[SOLVED] NMS very slow on CUDA

I’m currently benchmarking a model which uses NMS with CUDA target. After auto-tuning, 98% of inference time is due NMS operator (1.8s on nvidia 1050ti). Do we use an optimized CUDA implementation of NMS?

Set USE_THRUST when building tvm. This enables cuda thrust which hugely accelerates NMS.

1 Like

I didn’t know about this, I’ll give it a try, thanks!

@kevinthesun it worked, thank you! Now the same NMS call takes around 2ms.
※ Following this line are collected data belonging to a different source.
Computed values

AgLaSe2 (P2_1/c) | r²SCAN with the gap of HSE06, with independent particles | largest principal refractive index at 1310 nm: 2.96
AgMg2InSe4 (Cm) | r²SCAN with the gap of HSE06, with independent particles | largest principal refractive index at 1310 nm: 2.46
chalcopyrite InCuS2 | r²SCAN with the gap of HSE06, with independent particles | largest principal refractive index at 1310 nm: 2.87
Computed values

exchange reaction HfF4(g) + AlCl3(g) → HfClF3(g) + AlCl2F(g) | ωB97X-D3(BJ) | reacting Hf-F bond length in reactant 1 1.90 Å | Mayer's bond order for the reacting hafnium-fluorine bond in the first-listed reactant 0.98 | Hirshfeld partial charge on the Hf atom of the first reactant 1.07 e | bond distance d(Al–Cl) (reactant 2, reacting bond) 2.07 Å | second-reactant Mayer bond order for the Al–Cl bond that undergoes reaction 1.27 | Al Hirshfeld charge (reactant 2) 0.54 e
DFT results

DFT-LDA run on ordered InSe₀.₅S₀.₅ (space group P-3m1) finished: ΔHf = -0.56 eV atom⁻¹
GGA-PBEsol run on zinc metasilicate (ZnSiO₃) (space group Ibam) finished: direction-averaged hole mass mh (harmonic mean) = 1.577 m₀
GGA-PBE run on ordered Ge₀.₇₅Si₀.₂₅O₂ (space group C2/m), ε_[001] = -1%, uniaxial finished: direction-averaged hole mass mh (harmonic mean) = 1.353 m₀, strain energy = 0.621 meV atom⁻¹, applied uniaxial stress (σ > 0 for tension) = -2.067 GPa
GGA-PBEsol run on alpha-lithium aluminate, ε_biax = +1.5% in the (0001) plane finished: softest optical mode frequency at q = 0 (negative if unstable) = 243.4 1/cm, ε∞ (isotropic average) = 3.139, orientationally averaged refractive index in the long-wavelength limit = 1.772, ne − no = -0.065 [lab value: unstrained LiAlO2 (phase not stated): refractive index 1.606 (at 589 nm, along c)]
PBE+D3(BJ) run on ordered Sn₀.₅Ge₀.₅Sb₂Te₄ (space group Cm) finished: shortest Sn nearest-neighbour distance = 2.977 angstrom, longest Sn–neighbour distance in the first coordination sphere = 3.292 angstrom
PBE+D3 run on ordered Al₀.₅Ga₀.₅As (space group P4/mmm) finished: elastic stiffness coefficient c13 = 41.91 GPa, elastic stiffness coefficient c33 = 153.2 GPa, elastic stiffness coefficient c44 = 8.52 GPa, isotropic Poisson ratio (VRH) = 0.372
revPBE run on ZnBi₂Te₄, 2D form, +3.6% in-plane biaxial strain finished: IP = 5.28 eV
HSE06@PBE run on zinc tungstate (ZnWO₄) (space group I4₁/a) finished: calculated bandgap energy = 3.78 eV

First-principles data

| Crystal | Space group | Method | Remark | Result |
|---|---|---|---|---|
| DyMgIn | P-62m | r2SCAN | 4f moments left out | net magnetization 0.00 μB per atom |
| chalcopyrite MgSiP2 | - | the relaxation of a second structure type (r2SCAN) | - | Eg (DFT, α-NaFeO2 structure type) 0.00 eV |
## HfTaAu [P4/nmm]
LDA (VWN) results
D(E) averaged from about 0.2 eV below to about 0.2 eV above EF: 0.792 states/eV per atom

## NbTiZnIn [P4mm]
DFT-LDA results
D(E) averaged from about 0.2 eV below to about 0.2 eV above EF: 0.642 states/eV per atom
avg. Fermi velocity vF: 3.426 10⁵ m/s

## Cu₃PtGa₄ [P4/mmm]
optB88-vdW results
remark: doubtful
D(E) averaged from about 0.2 eV below to about 0.2 eV above EF: 0.337 states/eV per atom

## GaTiO [P4/nmm]
OFR2 results
D(E) averaged from about 0.2 eV below to about 0.2 eV above EF: 0.458 states/eV per atom

## SnSiC₃ [R3̄m], at the lattice parameters of GeSiC₃
DFT-LDA results
D(E) averaged from about 0.2 eV below to about 0.2 eV above EF: 0.110 states/eV per atom

## ReB₂ [R3̄m], biaxial ε∥ = -0.8%, (101̄0) plane
DFT (PBEsol) results
D(E) averaged from about 0.2 eV below to about 0.2 eV above EF: 0.271 states/eV per atom
E_strain: 2.625 meV/atom
mean in-plane stress σ∥ (positive = tensile): -6.027 GPa

## YScCTe [P6̄m2]
DFT-LDA results
D(E) averaged from about 0.2 eV below to about 0.2 eV above EF: 0.279 states/eV per atom

## PdTe2 [P-3m1], -2.25% uniaxial strain along [0001]
LDA (VWN) results
D(E) averaged from about 0.2 eV below to about 0.2 eV above EF: 0.492 states/eV per atom
avg. Fermi velocity vF: 6.414 10⁵ m/s

## Hf₄InC₂As [P6̄m2]
HSE06 hybrid DFT results
D(E) averaged from about 0.2 eV below to about 0.2 eV above EF: 0.334 states/eV per atom

## Ta₂NbAsP₂ [Amm2], uniaxial [001] strain of -3%, laterally clamped
HSE06 hybrid DFT results
D(E) averaged from about 0.2 eV below to about 0.2 eV above EF: 0.128 states/eV per atom
E_strain: 14.45 meV/atom
axial stress under uniaxial loading (tensile positive): -9.965 GPa

## Hf2MoIn [P4/mmm], at 2 GPa
DFT (PBEsol) results
D(E) averaged from about 0.2 eV below to about 0.2 eV above EF: 0.556 states/eV per atom
avg. Fermi velocity vF: 4.312 10⁵ m/s

## Ta₂MoSi [P4₂/mmc]
BEEF-vdW results
D(E) averaged from about 0.2 eV below to about 0.2 eV above EF: 0.469 states/eV per atom

## Cu₂Ga [P3̄m1]
MS-PBEl results
remark: doubtful: this method may have relaxed the cell to another structure than the given one
D(E) averaged from about 0.2 eV below to about 0.2 eV above EF: 0.192 states/eV per atom

## VPt₂Ni₂ [C2/m]
optB88-vdW results
D(E) averaged from about 0.2 eV below to about 0.2 eV above EF: 1.386 states/eV per atom

## HfZrCS [P6₃mc]
rev-vdW-DF2 results
D(E) averaged from about 0.2 eV below to about 0.2 eV above EF: 0.201 states/eV per atom

## La₂Pt₂Hg [Immm]
HSE06 hybrid DFT results
D(E) averaged from about 0.2 eV below to about 0.2 eV above EF: 0.400 states/eV per atom
VRH shear modulus G: 29.57 GPa
modulus of elasticity (Hill average): 79.94 GPa
VRH Poisson's ratio: 0.352
longitudinal acoustic velocity (polycrystalline average): 3.283 km/s
vt (polycrystal): 1.570 km/s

Zr2VCo2 (space group Immm, orthorhombic); r2SCAN; Zr 4d electron count per atom (filled states) 3.1; mean energy of the filled zirconium 4d states measured from the Fermi level -2.07 eV; V 3d electron count per atom (filled states) 4.0; mean energy of the filled vanadium 3d states measured from the Fermi level -1.98 eV; Co 3d electron count per atom (filled states) 7.9; mean energy of the filled cobalt 3d states measured from the Fermi level -2.24 eV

To make THRUST work, I had to modify few things though. I’ll document the process here in case someone else will face a similar issue:

  • to build with THRUST, I had to upgrade CMAKE to >= 3.13 and this seems to break CUDA in TVM.
  • whenever I use CMAKE 3.13 or newer, with or without USE_THRUST, I get the following error when trying to run inference on a previously compiled model.
CUDA: Check failed: e == cudaSuccess || e == cudaErrorCudartUnloading: unknown error

To fix thist error, you need to have access to nvidia driver, that I hadn’t from within the docker container I was using. Once running the inference from an environment that have access to the driver (you can check if nvidia-smi command works), inference works fine.

  • or I get the following error when trying to compile a model using relay:
ValueError: arch(sm_xy) is not passed, and we cannot detect it from env

To fix this error, you can refer to [SOLVED] Compile error related to autotvm.

1 Like